But the helicopter can't land in inclement weather and an all-weather pad at the Onetangi Sports Park, combined with a beacon on the hill and a windsock on the pavilion roof, will enable safe landing "in more marginal conditions".

Being granted a lease to occupy would mean that the helipad project could start straight away. The community has fundraised to pay for the pad and the trust will meet operating costs.

Waiheke Island Historical Society representative Anne Anderson says the historical village will have to consider closing down if its lease is not renewed.

"If it closes, the loss to the island would be incalculable."

She says volunteers have developed the site, established gardens, repainted cottages and installed the old telephone exchange from Great Barrier Island.

The museum is home to six buildings containing hundreds of artefacts and thousands of records. Nearly 9000 people have visited it in the past six years.

Mr Rowan says there is a lot of support for the historical village and not a lot of opposition.

"The society's facility is valued by the community," he says.

Waiheke Golf Club representatives see waiting for a Reserve Management Plan as untenable for the club, which has consents from the former Auckland Regional and Auckland City councils to create an 18-hole golf course.

The 1995 Auckland City Council draft reserve management plan included provision for the 18-hole course after a public submissions process.

The last of the consents was granted in 2009 after consultation with neighbours and Ngati Paoa.

The club's members have contributed about $150,000 of the $516,000 spent to date "in good faith" on the project which can't go ahead until its lease is made legal.

The 18-hole project has sparked opposition from environmentalists concerned about earthworks affecting the nearby wetlands and from people who claim the former Waiheke County Council bought the land with the intention it be used by everyone for recreational use, not just the golf club.

They also claim the golf club had agreed the course would remain at nine holes.

Objectors also say the club and grounds should be open to the public but commissioner Rowan says the Reserves Act permits exclusive use to clubs, as long as they have an open membership.

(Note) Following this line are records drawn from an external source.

Relaxed point defects in BaSr3Te4 (Pm-3m)

Each is one defect in a periodic cell, named by the atoms that it adds and removes. Nearby atoms may have rearranged, and its site needn't be the most stable one. Unless it was free, the lattice is the bulk crystal's, which may come from another functional.

Te in place of one Sr atom (Ba6Sr17Te25, charge -3, atomic moments summing to 0.6 μB), relaxed in r2SCAN:
48
Lattice="-6.8074 -6.8074 6.8074 -6.8074 6.8074 6.8074 -6.8074 0 -13.6148" pbc="T T T"
Te -6.38 -0.578 -10.264
Sr -10.162 0.078 -10.211
Sr -9.93 3.366 -7.155
Ba -6.814 0.213 -7.056
Sr -10.216 -3.39 -6.759
Ba -13.587 -0.003 -6.772
Te -10.217 -0.041 -6.778
Ba -13.58 -6.698 -6.66
Te -6.778 0.009 -3.47
Te -10.084 -3.43 -3.394
Sr -6.822 -3.364 -3.447
Te -13.603 -0.054 -3.404
Sr -10.225 -0.066 -3.43
Sr -17.002 0.102 -3.407
Sr -3.418 0.073 -3.427
Sr -13.543 3.17 -3.439
Te -10.1 3.312 -3.446
Sr -6.776 3.407 -3.251
Te -14.733 -4.522 -3.019
Sr -10.246 3.448 -0.085
Te -10.176 -6.778 0.001
Sr -10.223 -3.374 -0.042
Te -6.774 -3.368 -0.024
Te -16.97 0.017 -0.037
Ba -13.58 0.012 -0.038
Te -10.168 0.035 0.001
Ba -6.779 0.04 -0.045
Te -3.389 0.029 -0.013
Te -6.853 3.428 0.048
Te -13.605 3.466 0.008
Te -13.452 -3.277 0.422
Sr -6.797 -3.352 3.345
Te -3.382 -3.35 3.372
Sr -16.869 -0.019 3.369
Te -13.524 0.043 3.443
Sr -10.191 0.008 3.396
Te -6.825 0.054 3.372
Te -10.305 3.445 3.375
Sr -7.048 3.458 3.435
Te -10.18 -3.359 3.452
Te -6.738 -3.346 6.565
Te -6.8 3.424 6.75
Te -10.192 0.069 6.778
Sr -10.159 3.449 6.803
Sr -10.061 -3.368 6.909
Ba -13.583 0.018 6.86
Te -10.783 -3.035 10.067
Te -13.701 0.105 10.26

Ba in place of one Te atom (Ba7Sr18Te23, charge +2, atomic moments summing to 0.5 μB), relaxed in r2SCAN:
48
Lattice="-6.8074 -6.8074 6.8074 -6.8074 6.8074 6.8074 -6.8074 0 -13.6148" pbc="T T T"
Te -6.867 -0.025 -10.204
Sr -10.125 -3.567 -7.138
Ba -6.804 -0.062 -6.813
Te -3.411 -0.018 -6.752
Te -13.601 3.329 -6.796
Sr -10.241 3.456 -6.819
Te -13.482 -3.468 -6.667
Te -10.205 -0.15 -6.582
Ba -10.222 -2.117 -3.414
Te -13.396 -0.15 -3.397
Te -7.037 -0.148 -3.414
Sr -3.399 -0.074 -3.367
Sr -10.217 0.999 -3.399
Sr -13.644 3.451 -3.445
Te -10.213 3.97 -3.407
Sr -13.924 -3.571 -3.303
Te -10.224 -0.154 -0.226
Te -6.939 -3.472 -0.139
Te -17.015 -0.02 -0.057
Te -13.558 3.342 -0.073
Ba -13.623 -0.061 0.004
Ba -6.815 -0.076 -0.001
Te -3.418 -0.079 0
Te -6.828 3.327 -0.015
Sr -10.184 3.459 0.009
Te -13.668 -3.467 0.067
Sr -10.295 -3.566 0.324
Sr -13.317 3.24 3.301
Sr -6.807 -3.488 3.402
Sr -13.589 -3.356 3.439
Sr -10.179 -0.083 3.41
Te -6.813 -0.103 3.404
Sr -3.444 -0.083 3.395
Te -13.561 -0.023 3.397
Sr -17.021 0.363 3.401
Te -10.118 3.323 3.363
Sr -6.812 3.335 3.402
Te -3.507 3.324 3.441
Te -10.214 -3.481 3.536
Sr -10.22 3.327 6.746
Ba -13.612 -0.066 6.809
Te -10.204 -0.078 6.807
Ba -6.808 -0.073 6.806
Ba -6.815 6.743 6.804
Sr -10.208 -3.481 6.865
Te -10.209 3.328 10.075
Te -13.618 -0.054 10.211
Sr -10.221 -0.074 10.173

Ba in place of one Te atom (Ba7Sr18Te23, charge +4), loosely relaxed in r2SCAN:
48
Lattice="-6.8074 -6.8074 6.8074 -6.8074 6.8074 6.8074 -6.8074 0 -13.6148" pbc="T T T"
Te -6.576 0.218 -10.196
Sr -10.038 -3.232 -7.493
Te -10.176 -0.058 -6.766
Ba -13.607 0.016 -6.807
Ba -6.761 0.039 -6.778
Te -13.59 3.416 -6.787
Sr -10.269 3.368 -6.759
Te -13.374 -3.39 -6.555
Ba -11.086 -4.275 -4.287
Sr -13.583 3.373 -3.474
Te -6.838 -0.077 -3.393
Te -13.577 -0.048 -3.374
Sr -3.375 0.016 -3.367
Sr -10.173 0.083 -3.364
Te -10.193 3.196 -3.395
Sr -6.727 3.343 -3.355
Sr -14.264 -3.229 -3.201
Te -6.886 -3.395 -0.102
Te -10.184 -6.735 -0.012
Te -13.604 -3.365 -0.001
Te -10.208 -0.093 -0.032
Ba -13.589 0.04 0.043
Ba -6.795 0.007 0.018
Te -3.394 0.051 0.013
Sr -10.194 3.337 0.032
Te -13.649 3.443 -0.015
Te -6.856 3.416 -0.017
Te -17.004 0.223 0.224
Sr -10.195 -3.396 0.377
Sr -6.799 -3.383 3.324
Sr -3.473 0.067 3.339
Te -10.157 3.407 3.338
Sr -10.177 -0.015 3.433
Te -6.804 -0.027 3.425
Te -13.627 0.058 3.431
Sr -13.313 3.414 3.392
Sr -6.913 3.417 3.392
Te -3.691 3.467 3.477
Te -10.173 -3.403 3.568
Sr -16.797 -0.59 3.625
Sr -10.208 3.418 6.649
Ba -13.574 0.012 6.844
Te -10.179 -0.008 6.811
Ba -6.847 6.786 6.774
Sr -10.301 -3.384 6.869
Te -10.174 3.462 9.885
Sr -10.272 0.078 10.144
Te -13.601 0.07 10.233

Ba in place of one Te atom (Ba7Sr18Te23, charge -2), loosely relaxed in r2SCAN:
48
Lattice="-6.8074 -6.8074 6.8074 -6.8074 6.8074 6.8074 -6.8074 0 -13.6148" pbc="T T T"
Te -6.837 -0.009 -10.209
Sr -10.188 -3.415 -7.145
Ba -13.603 -6.804 -6.794
Te -13.571 -3.404 -6.753
Ba -13.603 -0.005 -6.794
Te -10.209 0 -6.827
Ba -6.808 -0.002 -6.812
Te -3.41 -0.007 -6.783
Te -13.606 3.402 -6.805
Sr -10.223 3.403 -6.806
Sr -13.938 -3.412 -3.367
Ba -10.239 -3.336 -3.397
Te -13.635 0.004 -3.399
Te -6.791 0.001 -3.41
Sr -3.396 0 -3.391
Sr -10.213 0.211 -3.406
Sr -13.632 3.406 -3.421
Te -10.212 3.422 -3.403
Te -6.856 -3.404 -0.058
Te -13.601 -3.405 -0.008
Te -17.019 -0.011 -0.036
Ba -13.619 -0.002 0
Te -10.217 0.002 0.017
Ba -6.823 -0.006 -0.016
Te -3.406 -0.001 0.002
Te -13.627 3.403 -0.002
Sr -10.203 3.406 -0.001
Te -6.82 3.402 -0.001
Sr -10.232 -3.412 0.339
Sr -13.6 -3.406 3.418
Sr -6.808 -3.405 3.402
Sr -17.016 -0.16 3.397
Te -13.58 -0.018 3.398
Sr -10.199 -0.006 3.415
Te -6.81 -0.021 3.402
Sr -3.419 -0.008 3.392
Sr -13.308 3.39 3.361
Te -10.108 3.401 3.395
Sr -6.816 3.403 3.403
Te -3.524 3.4 3.41
Te -10.191 -3.408 3.543
Ba -13.633 0.004 6.79
Te -10.214 -0.001 6.809
Sr -10.199 3.403 6.758
Sr -10.229 -3.405 6.853
Te -10.231 3.402 10.069
Te -13.619 0.018 10.208
Sr -10.225 0.002 10.196

Ba in place of one Te atom (Ba7Sr18Te23, charge -4), relaxed in r2SCAN:
48
Lattice="-6.8074 -6.8074 6.8074 -6.8074 6.8074 6.8074 -6.8074 0 -13.6148" pbc="T T T"
Sr -10.202 -0.005 -10.202
Te -6.827 -0.01 -10.207
Sr -10.173 -3.405 -6.929
Ba -13.591 -6.783 -6.782
Ba -13.594 -0.022 -6.784
Te -10.213 0.01 -6.832
Ba -6.811 -0.004 -6.807
Sr -10.203 3.402 -6.823
Sr -13.759 -3.407 -3.365
Ba -10.221 -3.383 -3.401
Sr -17.011 0.003 -3.4
Te -13.634 0.009 -3.4
Te -6.79 0.01 -3.409
Sr -3.418 0.002 -3.414
Sr -10.207 0.206 -3.41
Sr -13.629 3.405 -3.395
Te -10.213 3.409 -3.403
Te -13.542 3.402 -0.08
Te -17.017 -0.017 -0.031
Ba -13.616 -0.004 -0.002
Te -10.216 0.011 0.02
Ba -6.834 -0.022 -0.028
Te -3.405 0 0.001
Sr -10.223 3.405 0.014
Te -6.807 3.405 0.003
Te -10.217 6.795 0.021
Te -13.692 -3.408 0.077
Sr -10.251 -3.407 0.118
Te -6.75 -3.403 0.054
Sr -13.604 -3.405 3.394
Te -10.209 -3.405 3.446
Sr -6.808 -3.404 3.401
Sr -17.019 -0.189 3.404
Te -13.592 -0.015 3.395
Sr -10.222 -0.004 3.396
Te -6.811 -0.002 3.4
Sr -13.511 3.403 3.365
Te -10.173 3.404 3.406
Sr -6.808 3.404 3.403
Te -3.453 3.402 3.397
Sr -10.211 -3.404 6.822
Te -6.87 -3.402 6.751
Ba -13.645 0.025 6.778
Te -10.216 0 6.808
Sr -10.216 3.405 6.789
Te -6.81 3.405 6.806
Te -13.618 0.002 10.208
Te -10.213 3.402 10.164

Ba in place of one Te atom (Ba7Sr18Te23, charge +3, atomic moments summing to 0.3 μB), relaxed in r2SCAN:
48
Lattice="-6.8074 -6.8074 6.8074 -6.8074 6.8074 6.8074 -6.8074 0 -13.6148" pbc="T T T"
Te -6.848 -0.003 -10.199
Sr -10.205 -3.551 -7.224
Ba -6.811 -0.062 -6.806
Te -3.417 0.005 -6.769
Te -13.581 3.332 -6.781
Sr -10.231 3.467 -6.833
Te -13.499 -3.465 -6.681
Te -10.21 -0.181 -6.549
Sr -14.006 -3.559 -3.381
Ba -10.23 -2.13 -3.416
Te -13.359 -0.184 -3.402
Te -7.077 -0.186 -3.407
Sr -3.381 -0.071 -3.361
Sr -10.212 1.01 -3.402
Sr -13.659 3.461 -3.435
Te -10.213 3.95 -3.403
Te -10.217 -0.188 -0.262
Te -6.915 -3.466 -0.117
Te -13.564 -3.467 -0.032
Ba -13.615 -0.062 -0.002
Ba -6.806 -0.065 0.007
Te -3.415 -0.077 -0.007
Te -17.007 0.005 -0.043
Te -13.664 3.341 0.032
Te -6.847 3.33 -0.026
Sr -10.196 3.469 0.024
Sr -10.212 -3.551 0.409
Sr -6.807 -3.482 3.402
Sr -13.573 -3.346 3.433
Sr -10.172 -0.082 3.429
Te -6.813 -0.099 3.404
Sr -3.452 -0.084 3.373
Te -13.576 -0.003 3.391
Sr -17.02 0.268 3.401
Sr -13.239 3.252 3.385
Te -10.09 3.326 3.36
Sr -6.813 3.337 3.403
Te -3.538 3.323 3.441
Te -10.213 -3.478 3.569
Sr -10.196 3.329 6.738
Ba -13.61 -0.068 6.812
Te -10.206 -0.076 6.808
Ba -6.816 -0.064 6.798
Ba -6.818 6.74 6.8
Sr -10.232 -3.478 6.871
Te -10.21 3.329 10.038
Sr -10.241 -0.073 10.163
Te -13.619 -0.048 10.21

Ba in place of one Te atom (Ba7Sr18Te23, charge +1, atomic moments summing to 0.8 μB), relaxed in r2SCAN:
48
Lattice="-6.8074 -6.8074 6.8074 -6.8074 6.8074 6.8074 -6.8074 0 -13.6148" pbc="T T T"
Te -6.884 -0.051 -10.206
Sr -10.205 -3.588 -7.067
Te -13.607 -3.459 -6.791
Ba -6.804 -0.067 -6.815
Te -13.601 3.337 -6.796
Sr -10.226 3.444 -6.824
Ba -13.611 6.75 -6.805
Te -10.212 -0.13 -6.611
Sr -13.869 -3.59 -3.394
Ba -10.213 -2.126 -3.409
Te -13.422 -0.129 -3.405
Te -7.007 -0.129 -3.406
Sr -3.4 -0.076 -3.367
Sr -10.216 0.968 -3.402
Sr -13.642 3.439 -3.42
Te -10.215 3.977 -3.407
Te -10.214 -0.131 -0.197
Te -17.015 -0.046 -0.076
Te -13.64 -3.468 0.022
Te -6.821 -3.461 -0.017
Ba -13.623 -0.066 0.004
Ba -6.807 -0.069 -0.001
Te -3.409 -0.073 0.003
Te -13.594 3.337 -0.026
Te -6.829 3.334 -0.015
Sr -10.202 3.445 0.014
Te -10.22 6.761 0.075
Sr -10.221 -3.588 0.256
Sr -6.809 -3.483 3.403
Sr -13.594 -3.367 3.416
Sr -10.182 -0.086 3.401
Te -6.811 -0.08 3.402
Sr -3.439 -0.085 3.403
Te -13.543 -0.049 3.397
Sr -17.021 0.478 3.402
Sr -13.366 3.219 3.391
Te -10.131 3.321 3.386
Sr -6.811 3.341 3.402
Te -3.491 3.32 3.419
Te -10.219 -3.483 3.496
Sr -10.222 -3.476 6.834
Ba -13.623 -0.059 6.803
Te -10.211 -0.074 6.803
Ba -6.812 -0.068 6.804
Sr -10.206 3.332 6.778
Te -10.208 3.328 10.115
Te -13.617 -0.063 10.21
Sr -10.218 -0.075 10.173

Ba in place of one Te atom (Ba7Sr18Te23, charge -1, atomic moments summing to 0.3 μB), loosely relaxed in r2SCAN:
48
Lattice="-6.8074 -6.8074 6.8074 -6.8074 6.8074 6.8074 -6.8074 0 -13.6148" pbc="T T T"
Te -6.825 -0.001 -10.211
Sr -10.234 -3.421 -7.169
Ba -13.604 -6.802 -6.798
Te -13.598 -3.405 -6.781
Ba -13.606 -0.009 -6.797
Te -10.209 -0.019 -6.811
Ba -6.806 -0.002 -6.814
Te -3.408 0.004 -6.795
Sr -10.237 3.403 -6.815
Sr -13.956 -3.417 -3.414
Ba -10.251 -3.296 -3.401
Te -13.622 -0.01 -3.401
Te -6.809 -0.015 -3.412
Sr -3.399 0 -3.391
Sr -10.214 0.234 -3.405
Sr -13.643 3.405 -3.434
Te -10.21 3.432 -3.404
Te -13.572 -3.404 -0.038
Te -6.82 -3.405 -0.023
Te -17.017 -0.003 -0.026
Ba -13.619 -0.002 0
Te -10.217 -0.016 0.001
Ba -6.821 -0.01 -0.014
Te -3.406 -0.001 0.001
Te -13.657 3.404 0.025
Sr -10.191 3.405 0.007
Te -6.811 3.401 0.006
Sr -10.181 -3.417 0.365
Sr -13.589 -3.405 3.43
Sr -6.808 -3.406 3.403
Sr -17.013 -0.156 3.397
Te -13.587 -0.01 3.397
Sr -10.2 -0.009 3.413
Te -6.81 -0.02 3.403
Sr -3.418 -0.01 3.392
Sr -13.296 3.384 3.409
Te -10.104 3.399 3.387
Sr -6.815 3.403 3.403
Te -3.527 3.399 3.421
Te -10.198 -3.408 3.559
Ba -13.629 0.006 6.791
Te -10.214 -0.003 6.807
Sr -10.198 3.402 6.753
Te -6.808 3.402 6.802
Sr -10.229 -3.406 6.862
Te -10.228 3.4 10.06
Te -13.621 0.016 10.208
Sr -10.224 0.002 10.196

Sr in place of one Te atom (Ba6Sr19Te23, charge +2), loosely relaxed in r2SCAN:
48
Lattice="-6.8074 -6.8074 6.8074 -6.8074 6.8074 6.8074 -6.8074 0 -13.6148" pbc="T T T"
Te -6.624 0.173 -10.215
Sr -10.085 -3.307 -7.08
Ba -13.592 0.033 -6.817
Te -10.175 0.016 -6.845
Ba -6.779 0.013 -6.803
Te -13.611 3.439 -6.785
Sr -10.25 3.381 -6.822
Te -13.462 -3.382 -6.605
Sr -14.288 -3.158 -3.402
Sr -10.176 -0.122 -3.412
Te -13.646 0.043 -3.402
Te -6.782 -0.037 -3.42
Sr -3.397 0.004 -3.4
Te -10.167 3.111 -3.434
Sr -6.721 3.319 -3.404
Sr -13.604 3.414 -3.438
Sr -11.091 -4.231 -3.341
Te -10.189 -6.673 -0.187
Te -13.489 -3.39 -0.176
Te -13.566 3.427 -0.055
Te -6.777 -3.391 0.012
Ba -13.569 0.027 0
Te -10.181 -0.008 0.005
Ba -6.78 0.013 -0.009
Te -3.375 0.045 0.01
Sr -10.196 3.371 0.012
Te -6.843 3.421 -0.019
Te -16.989 0.086 0.124
Sr -10.075 -3.306 0.318
Te -3.375 -3.34 3.309
Sr -6.778 -3.374 3.439
Sr -16.768 -0.627 3.382
Te -13.549 -0.065 3.395
Sr -10.174 0.013 3.438
Te -6.808 -0.002 3.403
Sr -3.439 0.04 3.371
Sr -13.578 3.391 3.395
Te -10.268 3.421 3.373
Sr -6.97 3.425 3.401
Te -3.724 3.457 3.427
Te -10.171 -3.405 3.532
Ba -6.794 -6.78 6.795
Sr -10.263 -3.379 6.843
Ba -13.583 0.017 6.808
Te -10.183 0.009 6.832
Sr -10.203 3.43 6.764
Te -13.647 0.056 10.214
Sr -10.287 0.095 10.207

Sr in place of one Te atom (Ba6Sr19Te23, charge +4), loosely relaxed in r2SCAN:
48
Lattice="-6.8074 -6.8074 6.8074 -6.8074 6.8074 6.8074 -6.8074 0 -13.6148" pbc="T T T"
Te -6.762 -0.072 -10.196
Sr -9.921 -3.413 -7.195
Te -10.148 -0.034 -6.87
Sr -10.356 3.302 -6.879
Ba -13.55 -6.659 -6.792
Ba -13.572 -0.068 -6.805
Ba -6.791 -0.045 -6.757
Te -12.715 -3.363 -5.697
Sr -10.257 -0.006 -3.515
Te -10.138 3.146 -3.499
Sr -13.618 3.46 -3.492
Te -6.833 -0.087 -3.404
Te -13.668 0.244 -3.4
Sr -6.72 3.31 -3.382
Sr -3.407 0.02 -3.296
Sr -14.492 -2.75 -3.2
Sr -11.632 -4.524 -2.749
Te -10.195 -6.484 -0.509
Te -13.392 -3.406 -0.208
Te -6.792 -3.379 -0.13
Te -16.922 -0.071 -0.116
Te -10.149 -0.082 -0.119
Sr -10.199 3.324 -0.083
Ba -13.52 0.035 -0.019
Ba -6.754 0.025 0.014
Te -3.338 0.076 0.018
Te -13.509 3.409 0.006
Te -6.93 3.429 -0.04
Sr -10.032 -3.286 0.491
Sr -16.74 -0.623 3.11
Sr -6.744 -3.355 3.191
Te -3.43 -3.332 3.25
Te -10.205 3.44 3.308
Te -13.542 -0.04 3.354
Sr -10.149 0.012 3.431
Te -6.816 -0.04 3.421
Sr -3.43 0.03 3.372
Sr -13.359 3.369 3.356
Sr -6.991 3.437 3.414
Te -3.813 3.422 3.387
Te -10.139 -3.41 3.634
Sr -10.167 3.429 6.731
Ba -13.613 0.021 6.782
Te -10.179 -0.035 6.798
Te -6.828 3.441 6.793
Sr -10.479 -3.38 6.899
Sr -10.392 0.159 10.12
Te -13.713 0.122 10.209

Sr in place of one Te atom (Ba6Sr19Te23, charge +3, atomic moments summing to 0.2 μB), relaxed in r2SCAN:
48
Lattice="-6.8074 -6.8074 6.8074 -6.8074 6.8074 6.8074 -6.8074 0 -13.6148" pbc="T T T"
Te -6.586 0.208 -10.247
Sr -10.178 -3.399 -6.983
Sr -10.275 3.338 -6.872
Te -13.564 -3.367 -6.773
Te -10.194 -0.035 -6.836
Ba -6.832 -0.043 -6.785
Te -13.611 3.449 -6.797
Sr -14.246 -3.172 -3.613
Te -13.596 0.006 -3.45
Te -10.159 3.145 -3.469
Sr -13.611 3.392 -3.451
Sr -10.178 -0.076 -3.445
Te -6.786 -0.037 -3.427
Sr -6.731 3.335 -3.366
Sr -3.382 0.017 -3.345
Sr -11.249 -4.422 -2.412
Te -10.192 -6.583 -0.266
Te -13.4 -3.399 -0.234
Ba -13.561 0.014 -0.055
Te -6.782 -3.369 -0.039
Te -16.97 -0.016 -0.043
Te -10.166 -0.012 -0.036
Ba -6.75 0.043 -0.013
Te -3.361 0.038 0.023
Te -13.591 3.405 -0.048
Sr -10.203 3.376 -0.023
Te -6.873 3.447 -0.027
Sr -9.961 -3.196 0.583
Sr -16.778 -0.594 3.162
Sr -6.741 -3.369 3.445
Te -3.36 -3.353 3.354
Te -13.578 -0.032 3.351
Te -6.82 0.011 3.372
Sr -3.455 0.012 3.375
Sr -13.492 3.398 3.369
Sr -6.946 3.441 3.391
Te -3.69 3.431 3.424
Te -10.237 3.451 3.353
Sr -10.175 0.063 3.457
Te -10.182 -3.386 3.649
Ba -6.781 -6.771 6.753
Ba -13.584 0.032 6.777
Te -10.2 0.034 6.816
Ba -6.808 0.05 6.752
Sr -10.184 3.441 6.786
Sr -10.294 -3.369 6.885
Te -13.655 0.058 10.169
Sr -10.284 0.083 10.162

The club can close for a maximum of 40 days a year for tournaments but public interest is protected by allowing public access.

"The public have a right to walk across it but must obviously be sensible about it."

He says more than 75 per cent of golf clubs in New Zealand are on reserve land.

"Most golf clubs have a 33-year lease with a further right of 33 years. I am surprised how short this one is."

Waiheke Golf Club has nearly 300 members and about 3500 green fee players each year.

There are also questions over where the bridle paths are in the park and opposing opinions over the safety of horses near golf courses.

Paul Walden believes the horse riders have "existing use rights".

"Both golf and riding are permitted activities in the park."

Former riding club president Claudia Lapp says the issue has arisen because the 1995 reserve management plan for the park was never completed.

Waiheke Island Riding Club president Sarah Henderson says her 30 club members just want to be able to ride around the perimeter of the golf club, not across the fairways.

She also says the club is open to looking at alternative premises in the park if it can be involved in the decision making.

Mr Rowan says there is "an awful lot of sleuthing to be done" before the panel can make an informed decision over the future of the park, the leases and the licence to occupy for an emergency services helipad.

"We have a long ‘to do' list in terms of information. We must start from an accurate information base."

"Issues are talked about, get extended in the telling and I'd like to think whatever the decision, it will be well informed and will be a very extensive written-up decision."